I realize that makes me sound like a cranky old man: “When I was your age, our vampires were foreign and overdressed, and we were glad to get ’em!” But the vast majority of these new literary vampires say nothing to us remotely as powerful as Dracula, Carmilla, Barnabas Collins, and Lestat do. They represent nothing beyond the latest form of bad boy (and occasional girl), and so they ultimately mean nothing.
In my novels, the vampire figure represents nihilism run rampant, and the related danger of denying one’s connection to the world at large. Zginksi, my protagonist (he’s definitely not a “hero”), is interested solely in self-preservation, and will simply eliminate anyone he sees as a threat. What happens when he must give and receive help is the theme of my 2009 novel Blood Groove, and the consequences of love are the subject of The Girls with Games of Blood, just released from Tor. As my friend author Adrian Phoenix said about the new book, “Just because a monster’s heart awakens, doesn’t make it any less of a monster.”

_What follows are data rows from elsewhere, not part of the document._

bare Cu(111), surface Cu atom (bonded to 9 Cu, and to Cl of the adsorbate; 0.1 Å above the adsorbate-free surface's top heavy atom; one of 6 alike) beside reacted InCl3 (split into ClIn (on Cu) and 2 × Cl (on Cu)), coverage 1.14 per nm²; RPBE ΔSCF on r2SCAN+rVV10 geometries (remark: its lab check passed, but had no case like this; other products may be lower); core-level Cu 2p3/2 binding energy (from the Fermi level, calibrated to one measured line) 932.56 eV; core-level Cu 2p3/2 binding-energy shift (relative to the substrate's own line) -0.25 eV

Simulation summary

We ran PET-MAD-S 1.6 (machine-learned potential) on Sn substituting for Al in Sc9ZrAl2 (P4/mmm) (1 in 4) and found that its substitution energy is -1.0 eV.

We ran DFT (PBEsol) on Hf substituting for Ti in TiPtCu4 (F-43m) (1 in 4) and found that its substitution energy is -0.7 eV.

When Al substituting for Ga in La5Ru3Ga2 (I213) (1 in 8) is calculated with r2SCAN meta-GGA, the substitution energy is 0.2 eV.

We ran r²SCAN+D3(BJ)-ATM on a Te substitutional on S (site 1 of 2) in 4Hb-tantalum(IV) sulfide (1 in 24) and found that its substitution energy is 1.4 eV.

When a Zr substitutional on Ga in chromium gallium carbide MAX phase (1 in 8) is calculated with vdW-DF3-opt1, the substitution energy is -0.2 eV.

We ran DFT (PBEsol) on a Ti substitutional on vanadium in VW3Cr4 (P4/mmm, No. 123) (1 in 4) and found that its substitution energy is 0.0 eV.

When a Co substitutional on Ga in hexagonal gallium(III) phosphide (1 in 18) is calculated with BEEF-vdW (remark: doubtful), the substitution energy is 1.6 eV.

When a Ge substitutional on Si in wurtz-stannite MgCu2SiS4 (1 in 4) is calculated with r2SCAN meta-GGA, the substitution energy is 1.0 eV.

Computed values

Within Boltzmann equation in the hybrid HSE06, Cu3PSe3S [Cm] is found to have a share of the lattice thermal conductivity that is tunnelling between modes at 300 K by the Boltzmann equation in HSE06 of 6.00 %, a ratio of the best direction's lattice thermal conductivity to the worst's at 300 K by the Boltzmann equation in HSE06 of 1.27, a lattice thermal conductivity in its worst direction at 300 K by the Boltzmann equation in HSE06 of 1.82 W/(m K), a mean width of the phonons, as a share of their frequency, at 300 K by the Boltzmann equation in HSE06 of 5.10 % and a mean lattice thermal conductivity in HSE06 at 300 K of 2.13 W/(m K). Within Boltzmann equation in the hybrid HSE06, chromium difluoride (CrF2) [Pbca] is found to have a share of the lattice thermal conductivity that is tunnelling between modes at 300 K by the Boltzmann equation in HSE06 of 7.85 % and a mean width of the phonons, as a share of their frequency, in HSE06 at 300 K of 2.8 %. TiSn3O8 [Immm] was studied in Boltzmann equation in the hybrid HSE06, where its share of the lattice thermal conductivity that is tunnelling between modes at 300 K by the Boltzmann equation in HSE06 equals 2.02 %, its ratio of the best direction's lattice thermal conductivity to the worst's at 300 K by the Boltzmann equation in HSE06 equals 1.50, its lattice thermal conductivity in its worst direction at 300 K by the Boltzmann equation in HSE06 equals 17.27 W/(m K), its mean width of the phonons, as a share of their frequency, in HSE06 at 300 K equals 1.4 % and its mean lattice thermal conductivity at 300 K by the Boltzmann equation in HSE06 equals 20.95 W/(m K). Within Boltzmann equation in the hybrid HSE06, Zn2(SeO3)F2 [Pnma] is found to have a share of the lattice thermal conductivity that is tunnelling between modes at 300 K by the Boltzmann equation in HSE06 of 18.71 %, a ratio of the best direction's lattice thermal conductivity to the worst's at 300 K by the Boltzmann equation in HSE06 of 1.52, a lattice thermal conductivity in its worst direction at 300 K by the Boltzmann equation in HSE06 of 2.28 W/(m K), a mean width of the phonons, as a share of their frequency, at 300 K by the Boltzmann equation in HSE06 of 3.60 % and a mean lattice thermal conductivity in HSE06 at 300 K of 2.7 W/(m K). güggenite (Cu2MgO3) was studied in Boltzmann equation in the hybrid HSE06, where its share of the lattice thermal conductivity that is tunnelling between modes at 300 K by the Boltzmann equation in HSE06 equals 2.08 % and its mean width of the phonons, as a share of their frequency, at 300 K by the Boltzmann equation in HSE06 equals 1.67 %. Within Boltzmann equation in the hybrid HSE06, nickel metasilicate (NiSiO3) [C2/c] is found to have a share of the lattice thermal conductivity that is tunnelling between modes at 300 K by the Boltzmann equation in HSE06 of 10.33 % and a mean width of the phonons, as a share of their frequency, at 300 K by the Boltzmann equation in HSE06 of 1.97 %. Within Boltzmann equation in the hybrid HSE06, Ga2V3O8 [C2/c] is found to have a share of the lattice thermal conductivity that is tunnelling between modes at 300 K by the Boltzmann equation in HSE06 of 2.12 % and a mean width of the phonons, as a share of their frequency, in HSE06 at 300 K of 1.0 %. TlBaLaSi3O9 [P-1] was studied in Boltzmann equation in the hybrid HSE06, where its share of the lattice thermal conductivity that is tunnelling between modes at 300 K by the Boltzmann equation in HSE06 equals 27.58 %, its ratio of the best direction's lattice thermal conductivity to the worst's at 300 K by the Boltzmann equation in HSE06 equals 1.62, its lattice thermal conductivity in its worst direction at 300 K by the Boltzmann equation in HSE06 equals 0.71 W/(m K), its mean width of the phonons, as a share of their frequency, in HSE06 at 300 K equals 3.2 % and its mean lattice thermal conductivity at 300 K by the Boltzmann equation in HSE06 equals 0.96 W/(m K).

1. Au5Zn2Al [Pbam]: r2SCAN dNN(Au–Al) 2.61 angstrom, dNN(Au–Zn) 2.72 angstrom
2. MgPdCuGa [F-43m]: r2SCAN dNN(Mg–Cu) 2.66 angstrom, dNN(Mg–Pd) 2.66 angstrom, dNN(Pd–Ga) 2.66 angstrom
3. CaIn₂Te₄ [Cccm, no. 66]: r2SCAN+rVV10 dNN(In–Te) 2.79 angstrom, dNN(Ca–Te) 3.37 angstrom
4. AgCd₃(CO₃)₄ [C2, no. 5]: r2SCAN dNN(C–O) 1.27 angstrom, dNN(Cd–O) 2.23 angstrom, dNN(Ag–O) 2.35 angstrom
5. Ca2PdSb [P21/m]: r2SCAN+rVV10 dNN(Pd–Sb) 2.76 angstrom, dNN(Ca–Pd) 3.06 angstrom
6. Ag6NiCl12 [R-3]: r2SCAN+U+rVV10 dNN(Ni–Cl) 2.40 angstrom, dNN(Ag–Cl) 2.45 angstrom
7. Sr₅Mn₃O₁₂F [P6₃/m, no. 176]: r2SCAN+U dNN(Mn–O) 1.68 angstrom, dNN(Sr–F) 2.44 angstrom, dNN(Sr–O) 2.50 angstrom
8. Ni₅GeO₄(BO₃)₂ [Pmc2₁, no. 26]: r2SCAN+U dNN(B–O) 1.35 angstrom, dNN(Ni–O) 1.87 angstrom, dNN(Ge–O) 1.91 angstrom
9. Ca₃Ag₃Zn₂ [Cmcm, no. 63]: r2SCAN dNN(Ag–Zn) 2.61 angstrom, dNN(Ca–Zn) 3.15 angstrom, dNN(Ca–Ag) 3.16 angstrom
10. YPu₂F₈ [C2/m, no. 12]: r2SCAN dNN(Y–F) 2.15 angstrom, dNN(Pu–F) 2.34 angstrom
11. NaCu2PdCl6 [R-3]: r2SCAN dNN(Cu–Cl) 2.20 angstrom, dNN(Pd–Cl) 2.48 angstrom, dNN(Na–Cl) 2.79 angstrom
12. CeTh₃N₄ [Cmmm, no. 65]: r2SCAN dNN(Th–N) 2.55 angstrom, dNN(Ce–N) 2.60 angstrom
13. RbCaPuBr₆ [P3̄1c, no. 163]: r2SCAN+rVV10 dNN(Ca–Br) 2.88 angstrom, dNN(Pu–Br) 2.88 angstrom, dNN(Rb–Br) 3.37 angstrom
14. Cu₃Ti₃S₈ [R3̄m, no. 166]: r2SCAN dNN(Cu–S) 2.24 angstrom, dNN(Ti–S) 2.42 angstrom
15. Hf2MnCoIr2Al2 [P-4m2]: r2SCAN dNN(Co–Al) 2.68 angstrom, dNN(Hf–Co) 2.68 angstrom, dNN(Hf–Ir) 2.68 angstrom, dNN(Ir–Al) 2.68 angstrom, dNN(Hf–Mn) 2.74 angstrom
16. Li₃PuN₃ [I4/mmm, no. 139]: r2SCAN dNN(Pu–N) 2.01 angstrom, dNN(Li–N) 2.16 angstrom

Simulation summary

CdSb2S4 (space group #12), neutral V_Sb center by r2SCAN+rVV10 → change in net magnetic moment per vacancy 0.00 μB
Zr3FeN (space group Cmcm), neutral N vacancy by r2SCAN → change in net magnetic moment per vacancy 0.01 μB
Mg4CdTe5 (space group P3m1), neutral Te vacancy by r2SCAN+rVV10 → change in net magnetic moment per vacancy 0.00 μB
Ni2PtGa (space group #123), neutral V_Ni center by r2SCAN → change in net magnetic moment per vacancy -0.55 μB
NaSbSe2 (space group #166), neutral V_Sb center by r2SCAN+rVV10 → change in net magnetic moment per vacancy 0.00 μB
hexagonal InGaO3 (space group #194), neutral V_O center by r2SCAN+rVV10 → change in net magnetic moment per vacancy 0.00 μB
Zn2SiSe4 (space group #121), neutral V_Zn center by r2SCAN → change in net magnetic moment per vacancy 2 μB
Mg2Cd3Se5 (space group Cmc21), neutral Se vacancy by r2SCAN+rVV10 → change in net magnetic moment per vacancy 0.00 μB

We ran GGA-PBEsol on TaIrCu$_4$ in F$\bar{4}$3m and found that its incompressibility is 238 GPa.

First-principles data

Calculations on BiZn₄Mg in F-43m, No. 216 with DFT-r2SCAN yield a cell volume per atom of 18.3 Å³/atom.
Calculations on Bi₃Sc₁₀Te₃ in P-62m, No. 189 with DFT-r2SCAN yield an average Bader charge of Sc of 1.20 e, an average Bader charge of Bi of -2.08 e and an average Bader charge of Te of -1.90 e.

formula  case  method  remark  result
(101)-oriented SiO2 in the alpha-cristobalite phase with 4.9 surface F atoms per nm²  etch step (*O)2SiF2 + FNO(g) → (*O)SiF3 + *ONO (FNO breaking the Si-O back bond; once the site has reacted with 1 HF), 1.63 nm² cell  HSE06-D3(BJ)//r2SCAN+rVV10 with a CCSD(T) cluster correction  r2SCAN+rVV10 missed its lab check on barriers; a lower path may exist  activation barrier relative to the adsorbed reactants 0.70 eV; energy of the transition state with respect to the infinitely separated reactants 0.55 eV; reverse activation barrier 0.70 eV; overall energy barrier (largest rise from any state to a later one) 0.70 eV
Si(001)-(2×1):H surface, apart from the reacting sites  reaction PH2* + H* → PH* + H2(g) (elimination from an adsorbed fragment; the group's H leaves with the other site's H, and its P atom bonds to that site) at neighbouring atoms of two dimers in one row (Si-PH2 and Si-H), 2.36 nm² cell  r2SCAN+rVV10  not checked against measurements  Ea 2.38 eV; barrier for the back reaction of the adsorbed products 0.81 eV
β-Si3N4(0001) with NH2 and NH coverages of 6.0 and 6.0 nm⁻²  etch step (*N)2SiF2 + HCOOH(g) → (*N)SiF2(OCHO) + *NH (HCOOH breaking the Si-N back bond; once the site has reacted with 1 HF; the site also has a dative bond to *NH2), 1.50 nm² cell  RPBE//r2SCAN+rVV10  r2SCAN+rVV10 missed its lab check on barriers  activation barrier relative to the adsorbed reactants 4.29 eV; energy of the transition state with respect to the infinitely separated reactants 4.07 eV
hydroxylated α-Al2O3(0001) with 15.3 bridging OH/nm²  reaction O-H* + Zr(NEtMe)4 → O-Zr(NEtMe)3* + HNEtMe (first ligand exchange), 1.37 nm² cell  r2SCAN+rVV10  this method missed its lab check on barriers  activation barrier relative to the adsorbed state 0.46 eV; ETS − E(separated reactants) -0.91 eV; barrier for the back reaction of the adsorbed products 0.01 eV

Calculated properties

Within rev-vdW-DF2, Sc2Se2Te (R-3m) is found to have a V/N of 26 Å^3/atom.
Within SevenNet-0 (machine-learned potential), Ni₄SiGe₃ (Pm) is found to have a V/N of 13 Å^3/atom.
Within PET-OMAD-S (machine-learned potential), InGaSTe (Pmn2₁) (-3% uniaxial strain parallel to [100]) is found to have a V/N of 25 Å^3/atom.
HfSnO₄ (I4₁/a) (8 GPa) was studied in SevenNet-l3i5 (machine-learned potential), where its V/N equals 11 Å^3/atom.
Cd₅ZnSSe₅ (Pm) (+1.2% uniaxial strain parallel to [010]) was studied in SevenNet-l3i5 (machine-learned potential), where its V/N equals 28 Å^3/atom.
Within r²SCAN, Ti4NbN5 (R-3m) is found to have a V/N of 10 Å^3/atom.
Within PBEsol, Ta₆Mo (C2/m) (+2% uniaxial strain parallel to [010]) is found to have a V/N of 17 Å^3/atom.
SnSi₄CGe₄ (R3m) was studied in GFN1-xTB (tight binding), where its V/N equals 21 Å^3/atom.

Calculations on MgMnTeO6 (P312, No. 149) (P = 8 GPa) with DD-r²SCANH (remark: not the ground state) yield a calculated band gap E_g of 4.32 eV. With optB88-vdW, we obtain for Mg3La3CoPd2 (P-62m, No. 189) a calculated band gap E_g of 0.00 eV. With LDA, we obtain for MgHg2Zn3Te6 (P3m1, No. 156) a calculated band gap E_g of 0.33 eV. Calculations on MoRu4Co3 (Cmm2, No. 35) (P = 1.5 GPa) with OFR2 yield a calculated band gap E_g of 0.00 eV. Calculations on TaC (Cmcm, No. 63) with AM05 yield a calculated band gap E_g of 0.00 eV. Calculations on CuFe4AlTe8 (P-42m, No. 111) with PBEsol (remark: not the ground state) yield a calculated band gap E_g of 0.00 eV. With HSE12s, we obtain for AlGa3TeSeS2 (P1, No. 1) (P1-type order, 50% pairs of dissimilar atoms) a calculated band gap E_g of 1.87 eV. Calculations on Mg5Y (P6/mmm, No. 191) with HSE06 yield a calculated band gap E_g of 0.00 eV.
{"formula": "TaNb2WC4", "sg": "R-3m", "case": "R-3m order with 20% unlike pairs", "xc": "MACE-MPA-0 (machine-learned potential)", "G_VRH [GPa]": 80.21, "modulus of elasticity (Hill average) [GPa]": 223.3, "largest normal-mode wavenumber at the simulation cell's Brillouin-zone center [cm⁻¹]": 665.1, "ΔE relative to the R3m ordered structure (20% unlike pairs) [meV atom⁻¹]": 0.768, "Poisson's ratio ν_H in the Hill approximation": 0.392, "polycrystalline longitudinal elastic wave velocity v_l [km s⁻¹]": 6.352}
{"formula": "CsMnVCl6", "sg": "P312", "xc": "r2SCAN", "computed E_g [eV]": 0.00}
{"formula": "InNiSb", "sg": "F-43m", "xc": "LDA", "elastic constant C44 [GPa]": 34.30, "Poisson's ratio ν_H in the Hill approximation": 0.333, "polycrystalline longitudinal elastic wave velocity v_l [km s⁻¹]": 4.343, "transverse acoustic velocity v_T in polycrystalline form [km s⁻¹]": 2.175, "Debye temperature derived from elastic moduli [K]": 270.1}
{"formula": "NiTi2", "sg": "I4/mcm, No. 140", "xc": "r2SCAN", "formation enthalpy [eV atom⁻¹]": -0.27, "experiment": "NiTi2 (Fd-3m): formation enthalpy -83.68 kJ/mol (298 K)"}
| compound | space group | system | functional | remark | result |
|---|---|---|---|---|---|
| BaCeO2F2 | R3m | - | PBE+U | - | mean atomic volume 17.1 Å³/atom |
| YScInN3 | I4mm | - | DFT (r2SCAN) | doubtful | effective mass of electrons 0.34 m_0 |
| RhPb2 (101) | I4/mcm | thickness t = 8.8 Å | optB88-vdW | - | electronic DOS in a window of about ±0.2 eV centered on the Fermi energy 0.574 states/eV per atom |
| HfZrTiN3 | P3m1 | S substitutional on N (SN) (next to 3 Hf and 3 Zr), 16.7% S-doped | DFT-PBEsol | - | electronic DOS in a window of about ±0.4 eV centered on the Fermi energy 0.353 states/eV per atom |
| Ga6PAs5 | P3m1 | In substitutional on Ga (InGa) (site 1 of 6), substituted fraction x = 1/18 | DFT (r2SCAN) | - | energy of substitution 0.15 eV |
| Sn3GeS4Se4 | P3m1 | atomically thin sheet, N = 2 layers | vdW-DF-C09 | doubtful | conduction band minimum below the vacuum level 5.86 eV |
| orthorhombic GeS | Pnma | sheet, 1 layer | DFT (r2SCAN) | doubtful: it includes the strain energy of another functional's geometry | heat of formation -0.22 eV per atom |
| WAs2 | C2/m | (100) surface, 16.0 Å film | CHGNet 0.3.0 (machine-learned potential) | - | E_surf 0.65 J/m² |
| TaW2 (001) | Fmmm | thickness t = 13.5 Å | DFT-PBE | - | work function 4.48 eV |
| Y3TiO6 | R3 | - | DFT-PBE | - | heat of formation -3.31 eV per atom |
| Hf3ZrS8 | P2/m | atomically thin sheet, 1-layer-thick film | rev-vdW-DF2 | - | IP 6.62 eV |
| Mg2SnSiN4 (100) | I-4 | thickness t = 7.1 Å | PBE+D3 | doubtful: it includes the strain energy of another functional's geometry | E_surf 3.08 J/m² |
| ScAlN2 | P3m1 | - | hybrid DFT (HSE06) | - | calculated minimum direct energy gap 4.615 eV |
| HfSi4C5 | I-4 | neutral C self-interstitial (C(i)), 40-atom supercell, referenced to the pure elements | vdW-DF-cx | doubtful: it includes the strain energy of another functional's geometry | energy of formation 4.38 eV |
| Zn2SeTe (11-20) | P3m1 | thickness t = 8.3 Å | PET-MAD-S 1.6+D3(BJ) (machine-learned potential) | - | E_surf 0.44 J/m² |
| PbLi2Sn (110) | Fm-3m | thickness t = 7.4 Å | WC | doubtful: it includes the strain energy of another functional's geometry | E_surf 0.63 J/m² |
| ScGa3O6 | R3 | - | DFT (LDA) | - | mean atomic volume 9.9 Å³/atom |
| W2TaMoGe2Si6 | I4mm | - | DFT-PBEsol | - | calculated bandgap energy 0.00 eV |
| Ti3SnSe8 | P-3m1 | atomically thin sheet, 1-layer-thick film | DFT (LDA) | doubtful | electronic DOS in a window of about ±0.2 eV centered on the Fermi energy 0.234 states/eV per atom |
| W2Mo (110) | Cmme | thickness t = 5.1 Å | PET-MAD-S 1.6 (machine-learned potential) | - | E_surf 3.49 J/m² |
| CaMn2Ge2 | I4/mmm | (100) surface, 3.9 Å film | DFT (LDA) | - | work function 3.87 eV |
| molybdenum mononitride (MoN) | P6_3/mmc | (10-10) slab, thickness t = 12.4 Å | DFT-PBE | - | E_surf 1.96 J/m² |
| SiGe | Pnma | (001) surface, 10.3 Å film, hydrogen-capped | DFT-PBE | - | conduction band minimum below the vacuum level 3.71 eV |
| W3MoB8 | P3m1 | - | PET-MAD-S 1.6 (machine-learned potential) | - | heat of formation -0.38 eV per atom |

I don’t know if Zginski means anything to anyone other than me; that’s for readers to decide. But in creating him, I swung for the symbolic fences and tried to imbue him with something larger than himself. I hope it works, and that readers respond to it even if they’re not aware of it. And ultimately, I’d rather fail at that than succeed in creating just another bloodsucking poster boy.